Campos is a former chief information officer at Facebook; he left his position in 2016. At the time, he had just doubled Facebook’s revenue to $1.8 million per employee, and he was at the pinnacle of his career, he told Business Insider. Still, Campos wanted to start something of his own.
Along with Burc Arpat, former software engineering manager at Facebook, they founded Woven, an AI-powered calendar and scheduling platform.
Even while he was excited about the prospect of helping people manage their time, Campos said he stayed realistic. He was candid with VCs regarding his doubts about whether the product could succeed.

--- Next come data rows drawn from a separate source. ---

Calculated properties

| crystal | symmetry | case | functional | remark | result |
|---|---|---|---|---|---|
| Cu$_2$S$_4$V | #111 | - | LDA | - | D(E) averaged from about 0.2 eV below to about 0.2 eV above E$_F$ 0.720 states/eV per atom; G$_{VRH}$ 10.60 GPa; Hill-averaged Young's modulus 28.82 GPa; C$_{11}$ 115.8 GPa; C$_{12}$ 18.60 GPa; C$_{13}$ 15.82 GPa |
| Ti2ZnN | P63/mmc | (10-10) surface, 5.2 Å film | PBEsol | - | D(E) averaged from about 0.2 eV below to about 0.2 eV above E$_F$ 0.809 states/eV per atom |
| Ta7Se12 | C2/m | sheet, 1 layer | rVV10 | - | D(E) averaged from about 0.2 eV below to about 0.2 eV above E$_F$ 0.520 states/eV per atom |
| ZrFeRhGa | F-43m | (110) surface, 8.6 Å film | LDA | - | D(E) averaged from about 0.2 eV below to about 0.2 eV above E$_F$ 0.835 states/eV per atom; spin polarisation of the electronic states near the Fermi level -57.45 %; max. atomic spin moment m$_s$ 2.005 μ_B |
| Mn$_2$SiY | #160 | (11$\bar{2}$0) slab, 11.5 Å slab | vdW-DF2 | - | D(E) averaged from about 0.2 eV below to about 0.2 eV above E$_F$ 0.859 states/eV per atom; spin polarisation of the electronic states near the Fermi level 3.37 %; max. atomic spin moment m$_s$ 1.719 μ_B |
| Ba$_2$InO$_4$ | #139 | - | mBEEF | - | D(E) averaged from about 0.2 eV below to about 0.2 eV above E$_F$ 1.083 states/eV per atom |
| Ge$_2$Mn$_2$Zr | - | (100) film, approximately 8 Å thick, indexed in the ordered unit cell, with Ni on the outermost Mn sites | HSE06 | - | D(E) averaged from about 0.2 eV below to about 0.2 eV above E$_F$ 0.354 states/eV per atom; spin polarisation of the electronic states near the Fermi level -20.31 %; max. atomic spin moment m$_s$ 3.668 μ_B |
| CuIn$_4$Pt$_2$ | #166 | - | HSE06 | - | D(E) averaged from about 0.2 eV below to about 0.2 eV above E$_F$ 0.376 states/eV per atom |
| AuC$_2$GaTi$_4$ | #187 | - | r2SCAN+SOC | - | D(E) averaged from about 0.2 eV below to about 0.2 eV above E$_F$ 0.612 states/eV per atom |
| I$_3$Ni | #148 | sheet, 1L | r2SCAN+rVV10 | doubtful: the cells may differ in a second way, such as a distortion that only some of them made, so their differences needn't come from the stated change | D(E) averaged from about 0.2 eV below to about 0.2 eV above E$_F$ 0.790 states/eV per atom |
| NbTi$_2$ | - | (001) film, thickness ≈ 13 Å, Zr substituted for the outermost Ti | LDA | - | D(E) averaged from about 0.2 eV below to about 0.2 eV above E$_F$ 1.371 states/eV per atom |
| LaPdSb$_2$ | #129 | (100) slab, 6.7 Å slab | HISS+SOC | - | D(E) averaged from about 0.2 eV below to about 0.2 eV above E$_F$ 0.523 states/eV per atom |
| C$_3$Ti$_2$W$_2$ | #12 | (110) slab, 8.7 Å slab | PBEsol | - | D(E) averaged from about 0.2 eV below to about 0.2 eV above E$_F$ 0.539 states/eV per atom |
| Fe$_2$Hf$_3$Si$_4$ | #12 | (010) slab, 7.8 Å slab | PBEsol | - | D(E) averaged from about 0.2 eV below to about 0.2 eV above E$_F$ 0.687 states/eV per atom; spin polarisation of the electronic states near the Fermi level -18.54 %; max. atomic spin moment m$_s$ 1.774 μ_B |
| UCuGe | P-6m2 | (11-20) surface, 8.2 Å film | LDA | - | D(E) averaged from about 0.2 eV below to about 0.2 eV above E$_F$ 2.935 states/eV per atom; spin polarisation of the electronic states near the Fermi level 66.48 %; max. atomic spin moment m$_s$ 2.026 μ_B |
| NbS$_2$Se$_2$W | #12 | sheet, 1L | HSE06+D3(BJ) | - | D(E) averaged from about 0.2 eV below to about 0.2 eV above E$_F$ 0.341 states/eV per atom |
| Au$_2$ScSi | #63 | (001) slab, 10.4 Å slab | PBEsol | - | D(E) averaged from about 0.2 eV below to about 0.2 eV above E$_F$ 0.558 states/eV per atom |
| C1 Mn2 Zn1 (11-20) | R-3m | 7.0-Å-thick slab | HSE06 | - | D(E) averaged from about 0.2 eV below to about 0.2 eV above E$_F$ 0.349 states/eV per atom; spin polarisation of the electronic states near the Fermi level -6.28 %; max. atomic spin moment m$_s$ 3.320 μ_B |
| GeS$_2$SiY$_4$ | #119 | - | HSE06 | - | D(E) averaged from about 0.2 eV below to about 0.2 eV above E$_F$ 0.120 states/eV per atom |
| GePd$_5$RuSi$_2$ | #38 | (110) slab, 5.2 Å slab | PBEsol | - | D(E) averaged from about 0.2 eV below to about 0.2 eV above E$_F$ 0.482 states/eV per atom |
| PtNi5Al6 | Cmmm | (010) surface, 18.5 Å film | r2SCAN | - | D(E) averaged from about 0.2 eV below to about 0.2 eV above E$_F$ 0.427 states/eV per atom |
| Ba$_2$CuO$_4$ | #139 | - | r2SCAN | - | D(E) averaged from about 0.2 eV below to about 0.2 eV above E$_F$ 0.439 states/eV per atom |
| ScHf2Zr3N6 | C2/m | (010) surface, 4.8 Å film | HISS | - | D(E) averaged from about 0.2 eV below to about 0.2 eV above E$_F$ 0.438 states/eV per atom |
| marcasite-type NiSe$_2$ | #58 | (100) slab, 9.7 Å slab | r2SCAN+rVV10 | - | D(E) averaged from about 0.2 eV below to about 0.2 eV above E$_F$ 0.726 states/eV per atom |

The traditional calendar system that we use to manage our time is generally perceived as a drain, because organizing meetings isn’t something most people enjoy doing, he said. Campos understood that it would be challenging to convince anybody to invest in a new calendar tool.
“This is probably a striking example where everybody’s going left, and I wanted to go right,” he said. “If I was leaving Facebook, I didn’t want to go do something that was small and trite. I wanted to do something impactful.”
Ultimately, Campos thinks the combination of his transparency and his impressive résumé landed him an investor deal. “I think what they saw was that I was well aware of the challenges,” Campos said. “I also didn’t have hubris [about] what I’ve done in the past.”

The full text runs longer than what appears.